Jane Austen 1818
The persuasion of nineteen year old Anne Elliot by her confidant Lady Russell led her to break off her engagement to Frederick Wentworth, then a poor man. Eight years later, they meet again, Anne Elliot's fortune waning, and Frederick now with both wealth and title. Is it too late for both of them, as Frederick Wentworth seeks another suitable woman to marry and Lady Russell once again persuades Anne to marry her cousin Mr. Eliott? An enduring classic, a story of two people bursting with longing and love amidst the entanglement of one's pride and the society's norms and pretensions.
'Sir Walter Elliot, of Kellynch-hall, in Somersetshire, was a man who, for his own amusement, never took up any book but the Baronetage; there he found occupation for an idle hour, and consolation in a distressed one; there his faculties were roused into admiration and respect, by contemplating the limited remnant of the earliest parents; there any unwelcome sensations, arising from domestic affairs, changed naturally into pity and contempt.'(opening lines)
'His two other children were of very inferior value. Mary had acquired a little artificial importance, by becoming Mrs. Charles Musgrove; but Anne, with an elegance of mind and sweetness of character, which must have placed her high with any people of real understanding, was nobody with either father or sister: her word had no weight; her convenience was always to give way; -- she was only Anne.'(7)
'A few months had seen the beginning and the end of their acquaintance; but not with a few months ended Anne's share of suffering from it. Her attachment and regrets had, for a long time, clouded every enjoyment of youth; and an early loss of bloom and spirits had been their lasting effect.'(28)
'She was very much affected by the view of his disposition towards her which all these things made apparent. This little circumstance seemed the completion of all that had gone before. She understood him. He could not forgive her, -- but he could not be unfeeling. Though condemning her for the past, and considering it with high and unjust resentment, though perfectly careless of her, and though becoming attached to another, still he could not see her suffer, without the desire of giving her relief. It was a reminder of former sentiment; it was an impulse of pure, though unacknowledged friendship; it was a proof of his own warm and amiable heart, which she could not contemplate without emotions so compounded of pleasure and pain, that she knew not which prevailed.'(84)

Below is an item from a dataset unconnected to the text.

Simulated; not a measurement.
{"formula": "BaSrCa2Cu", "space_group": "P4/mmm", "property": "optical response and colour of a metal", "method": {"name": "r²SCAN", "program": "dft", "known_error": "In our tests on 21 metals, its reflectance near 633 nm missed the measured one by 4 percentage points in the median, but by 19 to 28 in copper, TiN and AuAl₂, and in an earlier test by 38 in VN."}, "notes": ["The spectrum is that of independent particles, without local fields or spin–orbit coupling. The free electrons' damping isn't calculated, but taken as 0.1 eV. The transitions between bands are smeared by 0.1 eV, and their lifetimes, which would smooth peaks and dips, are left out.", "A reflectance is a flat surface's at normal incidence, and the colour is that of its mirror reflection in daylight. They and ε are means over polarisations. The film is free-standing and has that mean ε, and the sunlight is AM1.5G. The sphere is far smaller than the wavelength, and a value for a range is a mean over photon energy. The dip is the lowest clear local minimum from 390 to 750 nm, and its place is only rough.", "r²SCAN puts the filled d bands of Cu too high, so any transitions from them begin too low, in a true metal by some tenths of an eV. These are the figures of the magnetic order that is given, and can change much with that order. The plasma energy and colour can be far off if the moments are false.", "The lowest plasmon is taken as the first energy at which ε₁ rises through zero with an ε₂ under 2, or under 5 if that zero is sharp. The strongest peak of energy loss can lie far higher.", "The remaining notes are on the crystal's structure and ground state.", "r²SCAN can give a metal moments that are too large, or that the real one lacks, and can choose the wrong order."], "values": {"unscreened_plasma_energy_of_free_electrons_eV": 2.71, "polarisation_of_plasmon_and_onset": "none, as they are those of the mean ε", "lowest_plasmon_eV": 4.17, "interband_onset_eV": null, "width_of_clear_window_above_plasmon_eV": 0.0, "reflectance_percent": {"450 nm": 54, "550 nm": 50, "633 nm": 57, "650 nm": 59}, "permittivity_at_633_nm": {"ε1": -5.2, "ε2": 7.3}, "dip_in_reflectance": {"wavelength_nm": 420, "reflectance_percent": 36}, "interband_ε2": {"0.5 eV": 37, "0.75 eV": 36, "1 eV": 28, "1.25 eV": 18, "1.5 eV": 12, "2 eV": 7.1, "3 eV": 4.0, "5 eV": 2.3}, "plasmonic_quality_−ε1/ε2_at_633_nm": 0.71, "colour_CIELAB": {"L*": 78, "a*": 0, "b*": 0, "C*": 0}, "sunlight_absorbed_by_an_opaque_piece_percent": 40, "daylight_through_a_10_nm_film_percent": 50, "width_of_hyperbolic_range_eV": 0.0, "absorption_of_a_small_sphere_in_water_um2_per_um3": {"400 to 700 nm": 50, "700 to 1350 nm": 8.7}, "mean_interband_ε2_from_800_to_2500_nm": 26}, "structure": {"cell": {"a": 5.906, "c": 6.111}, "sites": [["Ba", "1a", 0, 0, 0], ["Sr", "1c", 0.5, 0.5, 0], ["Ca", "2e", 0, 0.5, 0.5], ["Cu", "1d", 0.5, 0.5, 0.5]], "relaxed_in": "r²SCAN", "starting_structure": "a calculated one from the Alexandria database"}, "ground_state": {"method": "r²SCAN", "program": "dft", "energy_above_hull_meV_per_atom": 64, "magnetic_order": "ferromagnetic"}, "notes_on_the_results": {"notes": ["With the transitions between bands, the lowest plasmon lies at 4.17 eV, where the mean ε₁ rises through zero and ε₂, with the free electrons' part, is 1.8. By axis, the lowest plasmons are: 4.18 eV across c and 4.14 eV (a zero at 0.70 eV is too damped) along c.", "Up to 8 eV, the mean ε₂ of the transitions between bands has local peaks of 4.2 at 3.1 eV, 2.6 at 4.8 eV and 1.2 at 7.3 eV. It is already over 1 at 0.3 eV, the lowest energy that is looked at, so no onset is given. It is over 1 at the plasmon, so no clear window, in which it would stay under 1, opens there.", "Between 0.5 and 5 eV, a small sphere of it in water absorbs with its most prominent peak at 3.64 eV, where its cross-section for each volume is 112 μm² per μm³ and ε is −2.0 + 2.3i for the polarisation that absorbs most. The sphere's plasmon needs ε₁ near −3.5 and a small ε₂.", "From 4.72 eV to 5.47 eV, ε₁ is negative for one polarisation and positive for another, and that is the widest of several such stretches. But to count as hyperbolic it has to be larger in size than ε₂ in both, and no such range is 0.05 eV wide. Within that stretch it comes nearest at 5.37 eV, where ε is −0.21 + 2.4i across c and 0.25 + 2.7i along c."]}, "run_times": {"this_property": ["r²SCAN single point with independent-particle optics (5 atoms, 392 k-points, 196-point k-mesh for the optics, 107 bands, k·p interpolation between the k-points, spin-polarised): 90 s on 4 vCPUs (AMD EPYC)."]}}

'... that she ventured to hope he did not always read only poetry; and to say, that she thought it was the misfortune of poetry, to be seldom safely enjoyed by those who enjoyed it completely; and that the strong feelings which alone could estimate it truly, were the very feelings which ought to taste it but sparingly.'(94)
'Anne wondered whether it ever occurred to him now, to question the justness of his own previous opinion as to the universal felicity and advantage of firmness of character; and whether it might not strike him, that, like all other qualities of the mind, it should have its proportions and limits. She thought it could scarcely escape him to feel, that a persuadable temper might sometimes be as much in favour of happiness, as a very resolute character.'(108)
'Mr. Elliot was rational, discreet, polished, -- but he was not open. There was never any burst of feeling, any warmth of indignation or delight, at the evil or good of others. This to Anne, was a decided imperfection. Her early impressions were incurable. She prized the frank, the open-hearted, the eager character beyond all others. Warmth and enthusiasm did captivate her still. She felt that she could so much more depend on the sincerity of those who sometimes looked or said a careless or a hasty thing, than of those whose presence of mind never varied, whose tongue never slipped.'(151)
'He was more obviously struck and confused by the sight of her, than she had ever observed before; he looked quite red. For the first time, since their renewed acquaintance, she felt that she was betraying the least sensibility of the two. She had the advantage of him, in the preparation of the last few moments. All the over-powering, blinding, bewildering, first effects of strong surprise were over with her. Still, however, she had enough to feel! It was agitation, pain, pleasure, a something between delight and misery.'(165)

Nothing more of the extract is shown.